In 1650, William Fitzhugh purchased over 21,000 acres of land in Northern Virginia and called it the Ravensworth tract. It pretty much covered Newington, Springfield, Burke, Falls Church, Fairfax and Annandale. Over the generations, the land was split. In the northern part during the 1700s, three main plantations were eventually built. One, Ravensworth, was outside the Beltway just south of Braddock Road. A second, Oak Hill, still exists off Wakefield Chapel road.
The third plantation, Ossian Hall, was built in approximately 1783 by Nicholas Fitzhugh. The house was sited at what is now the intersection of Rosslyn Road and Royston, two blocks east of here. It looked south across the fields towards Braddock road. Access to the house was off Ravensworth Road on a drive roughly corresponding to Newcastle Drive- part of the Bristow sub-division. Even today, trees exist that lined that entrance drive long before it became a sub-division. One of those trees was in my backyard growing up!

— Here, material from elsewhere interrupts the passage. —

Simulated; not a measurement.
{"formula": "NaTl3Sb2Te6", "space_group": "C2/m", "property": "orbital make-up of the electronic states", "method": {"name": "r²SCAN+rVV10, with Löwdin's projections of the states", "program": "our DFT code", "known_error": "In our tests on 61 crystals, our DFT code and VASP agreed within 0.05 eV on a centre and 1 point on a share nine times in ten, but another choice of orbitals often changes a share by 10 to 60% of itself, and typically moves a centre by 0.1 eV, or by 0.3 for an early metal's d and 0.7 for a metal's p."}, "notes": ["Our DFT code projects the states on free atoms' orbitals, made orthogonal by Löwdin's method, and our own script averages over energy, so counts and shares are approximate.", "A shell's centre is the mean energy of the middle 80% of its filled states, over all its element's atoms, and its marks are the means around their 10% and 90% points. Its count includes its share of the bonds, so a formally empty shell has one too.", "Energies are from the Fermi level, and states are counted down to −17 eV. A shell may have gaps between its marks, so its centre is a mean and needn't be a level. Weight in a distant band can pull a mark far out, and the centre too.", "Densities of states are of both spins, and are converged to about 5%, except beside narrow peaks and in dips. Those at the Fermi level are averaged over about 0.1 eV, so beside a steep edge they take in its tail.", "The rest of the states lies in shells that aren't named, such as most elements' outer s, or in no orbital, as between the atoms. Most metals' empty p shells aren't projected on, so their neighbours' counts and shares take in part of that weight.", "These states are calculated without spin–orbit coupling, which would split Sb 5p, Te 5p and Tl 6p."], "structure": {"cell": {"a": 7.703, "b": 13.396, "c": 7.854, "beta": 109.59}, "sites": [["Na", "2a", 0, 0, 0], ["Tl", "2d", 0, 0.5, 0.5], ["Tl", "4h", 0, 0.1596, 0.5], ["Sb", "4g", 0, 0.3309, 0], ["Te", "4i", 0.2666, 0, 0.7742], ["Te", "8j", 0.2465, 0.3281, 0.763]], "relaxed_in": "r²SCAN+rVV10", "starting_structure": "a calculated one from the Alexandria database"}, "values": {"filled_shells": {"Tl 6s": {"electrons_per_atom": 1.7, "centre_eV": -5.12, "lower_mark_eV": -7.2, "upper_mark_eV": -0.9}, "Tl 6p": {"electrons_per_atom": 1.4, "centre_eV": null, "lower_mark_eV": null, "upper_mark_eV": -1.0}, "Sb 5s": {"electrons_per_atom": 1.9, "centre_eV": -8.8, "lower_mark_eV": -12.2, "upper_mark_eV": -2.1}, "Sb 5p": {"electrons_per_atom": 2.7, "centre_eV": null, "lower_mark_eV": null, "upper_mark_eV": -1.7}, "Te 5s": {"electrons_per_atom": 1.8, "centre_eV": -10.81, "lower_mark_eV": -12.1, "upper_mark_eV": -7.1}, "Te 5p": {"electrons_per_atom": 4.3, "centre_eV": -2.17, "lower_mark_eV": -5.4, "upper_mark_eV": -0.5}}, "states_at_the_fermi_level_per_eV_per_atom": 0.44, "mean_states_per_eV_per_atom_in_ranges_from_the_fermi_level": {"−1.5 to 0 eV": 0.72, "−0.3 to 0 eV": 0.59, "0 to 0.3 eV": 0.42, "0 to 1.5 eV": 0.14}, "shares_at_the_fermi_level_percent": {"Te 5p": 66, "Tl 6s": 17, "Sb 5s": 5, "Sb 5p": 4, "Tl 6p": 4, "Te 5s": 1, "the rest": 3}, "states_at_the_fermi_level_per_eV_per_atom_of_its_element": {"Tl 6s": 0.29, "Tl 6p": 0.071, "Sb 5s": 0.14, "Sb 5p": 0.12, "Te 5s": 0.009, "Te 5p": 0.58}}, "ground_state": {"method": "r²SCAN+rVV10", "program": "our DFT code", "energy_above_hull_meV_per_atom": 38, "magnetic_order": "none"}, "notes_on_the_results": {"notes": ["Part of Tl 6p lies far down, among the s bands, which pull its lower mark down to −11.4 eV, and can pull its centre too, which comes out at −4.11 eV, so neither is given as a value.", "Part of Sb 5p lies far down, among the s bands, which pull its lower mark down to −9.0 eV, and can pull its centre too, which comes out at −3.68 eV, so neither is given as a value.", "Within 1.5 eV of the Fermi level the density of states, per eV and atom and averaged over about 0.1 eV, is highest (0.96) at −1.00 eV. It stays above half of that from −2.23 to −0.03 eV, which reaches beyond those 1.5 eV. Unaveraged, it is under 0.002, as in a gap or a very light band, from about +0.53 to +1.18 eV."]}, "run_times": {"this_property": ["Our DFT code, r²SCAN+rVV10 single point with density of states (12 atoms, 180 k-points, 1,089-point k-mesh for the density of states): 2.2 min on 16 vCPUs (Intel Xeon)."]}}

The field at this cache site was never developed. It is a cemetery but with no grave markers. Fairfax registries call it the Stuart/Custis cemetery. Fitzhugh moved out to Alexandria by 1803 and David Stuart bought it. A friend of George Washington and one of the three main planners of Washington DC, he married Eleanor Custis (widow of the son of Martha Washington) and held it until 1838.
By the start of the Civil war, it eventually lay in the hands of Francis Asbury Dickins. By 1861, the Ossian Hall plantation had 559 acres (think .9 miles by .9 miles). The Dickens had 3 slave hands and raised sheep as well as grains, corn and vegetables. In October of that year, Dickens was arrested for the first of an eventual four times during the war. Tough being a Southern Sympathizer behind the Union lines during the war!! During the Civil War, Ossian Hall was within U.S. army lines, but the Dickins family were southern sympathizers. They ultimately left home to spend the final days of the war behind Confederate lines.
After the Civil War, Francis Asbury Dickins returned to Ossian Hall and reopened his Washington law office.
Ossian Hall was a large 2-story frame house with dormers built in the Georgian style. It featured a five-bay (opening) facade with a central hallway. It was an imposing structure with a small, one-story wing that led to a 1-story portion of the house. The interior was elegantly designed with beautifully hand-carved woodwork and mantels. The large parlor featured an exquisitely carved chair rail and mantel and over mantel.




The land eventually fell to Senator Joseph L. Bristow of Kansas from 1918-1944. Senator Bristow introduced lumbering as well as farming to Ossian Hall. Bristow, wrote the 17th Amendment (direct election of Senators) and championed Women’s Suffrage.
By 1953, the house had fallen into disrepair and was burned as a training exercise by the new Annandale Volunteer Fire Department. Ossian Hall remains on their crest today. The house featured a two-story portico with a Chippendale-style roof balustrade, recalling George Washington’s Mount Vernon.